_EXERCISE AIM:_
Decide whether each statement agrees with the code review below, answering yes or no and quoting the exact words that decide it: (a) The reviewer hopes that a second fcntl_flags enumeration can be avoided. (b) If fcntl_flags has to be kept, the reviewer thinks O_DIRECT should probably be left out of it. (c) The comment in the code says that the original fd is to be duplicated.

_DOCUMENT TEXT:_
Even though it's pretty small, I think I would factor this out into a
small static helper to make sure it's kept in sync with raw_open_common().

> +    }
> +
> +    int fcntl_flags = O_APPEND | O_ASYNC | O_NONBLOCK;
> +#ifdef O_NOATIME
> +    fcntl_flags |= O_NOATIME;
> +#endif
> +    if ((raw_s->open_flags & ~fcntl_flags) == (s->open_flags & ~fcntl_flags)) {
> +        /* dup the original fd */
> +        /* TODO: use qemu fcntl wrapper */
> +        raw_s->fd = fcntl(s->fd, F_DUPFD_CLOEXEC, 0);
> +        if (raw_s->fd == -1) {
> +            ret = -1;
> +            goto error;
> +        }
> +        ret = fcntl_setfl(raw_s->fd, raw_s->open_flags);
> +    } else {
> +        raw_s->fd = qemu_open(state->bs->filename, raw_s->open_flags, 0644);
> +        if (raw_s->fd == -1) {
> +            ret = -1;
> +        }

Ignoring this part for now, with qemu_dup_flags() it's going to look a
bit different. In particular, I'm hoping that we don't get a second
fcntl_flags enumeration here, but can just fall back to qemu_open()
whenever qemu_dup_flags() fails.

If we do need to keep fcntl_flags here, we'll probably want to add
O_DIRECT to it.

> +    }
> +error:
> +    return ret;
> +}
> +
> +
> +static void raw_reopen_commit(BDRVReopenState *state)

_SOURCE INFORMATION:_
| Formula | Symmetry | Case | Functional | Remark | Result |
|---|---|---|---|---|---|
| LuScO2 | R-3m | - | GGA-PBEsol | doubtful: the k-points may have missed a band edge, or a crossing of bands | calculated gap between filled and empty levels 0.063 eV |
| ZrRuIrAl | No. 216 | neutral zirconium on the ruthenium site, 32-site supercell | HSE06 hybrid DFT | doubtful: the moment doesn't fit the electron count, so bands are partly filled on this k-mesh | calculated gap between filled and empty levels 0.000 eV; net spin moment of the cell 2.75 μB; largest spin moment on one atom 1.065 μB |
| Ga<sub>3</sub>As<sub>2</sub>Sb | No. 146 | neutral vacancy on the gallium sublattice (site 4 of 4), 24-site supercell | GGA-PBEsol | - | calculated gap between filled and empty levels 0.000 eV |
| Cs<sub>3</sub>ReO<sub>5</sub> | No. 63 | neutral vacancy on the oxygen sublattice (site 2 of 3), 36-site supercell | DD-r²SCANH | - | calculated gap between filled and empty levels 3.428 eV |
| Ga3Al2N2As3 | Cm | neutral Ga vacancy (site 3 of 3), 40-atom cell | r²SCAN-L | - | calculated gap between filled and empty levels 0.000 eV |
| Sb<sub>2</sub>Se<sub>2</sub>Te | No. 160 | tellurium-site silicon, doped with 25% silicon | PBE0 | doubtful: the run may have ended in a false, metastable or unconverged electronic or spin state | calculated gap between filled and empty levels 0.000 eV |
| Bi<sub>2</sub>O<sub>2</sub>Te | No. 139 | bismuth-site magnesium, doped with 25% magnesium | DFT-LDA | - | calculated gap between filled and empty levels 0.000 eV |
| MgZrIrIn | No. 216 | indium-site mercury, sublattice concentration 1/8 | HSE06 hybrid DFT | - | calculated gap between filled and empty levels 0.000 eV |
| ordered MoSSe<sub>0.75</sub>Te<sub>0.25</sub> | No. 1 | sulfur-site arsenic (site 1 of 4), sublattice concentration 1/8 | HSE06+D3(BJ) | - | calculated gap between filled and empty levels 0.000 eV |
| AsP | No. 11 | arsenic-site antimony, sublattice concentration 1/16 | HSE06+D3(BJ) | doubtful: it relaxed to a cell whose proportions differ from the given one's by over 8% | calculated gap between filled and empty levels 0.000 eV |
| SrPt<sub>4</sub>As<sub>6</sub> | No. 15 | - | optB88-vdW | - | calculated gap between filled and empty levels 0.152 eV |
| Sc<sub>3</sub>BPb | No. 166 | lead-site aluminum, sublattice concentration 1/7 | HSE06 hybrid DFT | - | calculated gap between filled and empty levels 0.000 eV |
| Bi<sub>2</sub>Sb<sub>4</sub>Se<sub>3</sub>Te<sub>6</sub> | No. 156 | - | rVV10 | - | calculated gap between filled and empty levels 0.130 eV |
| In<sub>6</sub>AsSb<sub>5</sub> | No. 1 | indium-site gallium (site 3 of 6), sublattice concentration 1/18 | GGA-PBEsol | - | calculated gap between filled and empty levels 0.000 eV |
| ordered AlP<sub>0.5</sub>Sb<sub>0.5</sub> | No. 26 | aluminum-site lead (site 2 of 2), sublattice concentration 1/16 | HSE06 hybrid DFT | - | calculated gap between filled and empty levels 0.000 eV |
| ordered Cd<sub>0.6</sub>Hg<sub>0.4</sub>Se | No. 8 | selenium-site antimony (site 3 of 5), sublattice concentration 1/15 | DFT-LDA | - | calculated gap between filled and empty levels 0.000 eV |
| ordered Cd<sub>0.5</sub>Hg<sub>0.5</sub>S<sub>0.25</sub>Se<sub>0.75</sub> | No. 6 | neutral vacancy on the mercury sublattice (next to 4 Se), 32-site supercell | GGA-PBEsol | - | calculated gap between filled and empty levels 0.000 eV |
| LiCa4B3N6 | Im-3m | Sb substituting for Ca, 12.5% Sb | DFT-LDA | - | calculated gap between filled and empty levels 0.000 eV |
| KAlS<sub>2</sub> | No. 5 | aluminum-site tin (site 2 of 2), sublattice concentration 1/8 | DD-RSH-CAM | - | calculated gap between filled and empty levels 2.770 eV; net spin moment of the cell 1 μB; largest spin moment on one atom 0.249 μB |
| HfSe<sub>3</sub> | No. 11 | selenium-site cadmium (site 2 of 3), sublattice concentration 1/24 | HSE06+D3(BJ) | - | calculated gap between filled and empty levels 0.000 eV |
| chalcopyrite ZnSnAs<sub>2</sub> | - | tin-site iridium, doped with 25% iridium | OFR2 | - | calculated gap between filled and empty levels 0.000 eV |
| rutile SnO<sub>2</sub> | No. 136 | oxygen-site phosphorus, doped with 12.5% phosphorus | GGA-PBEsol | - | calculated gap between filled and empty levels 0.000 eV |
| SbTe | No. 164 | antimony-site lithium (site 2 of 3), doped with 4.17% lithium | DFT-LDA | - | calculated gap between filled and empty levels 0.000 eV |
| Al<sub>25</sub>Te<sub>2</sub>P<sub>27</sub> | No. 160 | well-separated dopants | optPBE-vdW | - | calculated gap between filled and empty levels 0.000 eV |
| Y<sub>6</sub>PdNi | No. 26 | - | HSE06 hybrid DFT | - | calculated gap between filled and empty levels 0.000 eV |
| stannite Cu<sub>2</sub>CdGeSe<sub>4</sub> | No. 121 | cadmium-site mercury, sublattice concentration 1/5 | r2SCAN meta-GGA | - | calculated gap between filled and empty levels 0.087 eV |
| chalcopyrite-type CuPN<sub>2</sub> | - | copper-site ruthenium, doped with 6.25% ruthenium | HSE06 hybrid DFT | - | calculated gap between filled and empty levels 1.401 eV; net spin moment of the cell 1 μB; largest spin moment on one atom 0.736 μB |
| GaS | No. 166 | gallium-site titanium, doped with 25% titanium | DFT-LDA | - | calculated gap between filled and empty levels 0.000 eV |
| triclinic La<sub>2</sub>W<sub>2</sub>O<sub>9</sub> | - | tungsten-site tin (6-fold site), sublattice concentration 1/4 | WC | - | calculated gap between filled and empty levels 0.473 eV |
| LaBiTe | No. 129 | tellurium-site iodine, sublattice concentration 1/8 | HSE06 hybrid DFT | - | calculated gap between filled and empty levels 0.000 eV |
| Ga<sub>4</sub>Al<sub>2</sub>PSb<sub>5</sub> | No. 156 | gallium-site magnesium (site 4 of 4), sublattice concentration 1/12 | GGA-PBEsol | - | calculated gap between filled and empty levels 0.000 eV |
| ilmenite-type ZnSiO3 | R-3 | Fe substituting for Zn, 1 in 8 | B1WC | - | calculated gap between filled and empty levels 3.059 eV; net spin moment of the cell 4 μB; largest spin moment on one atom 3.632 μB |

_SOLUTION BELOW:_
(a) Yes: "I'm hoping that we don't get a second fcntl_flags enumeration here". (b) No: "we'll probably want to add O_DIRECT to it". (c) Yes: "dup the original fd".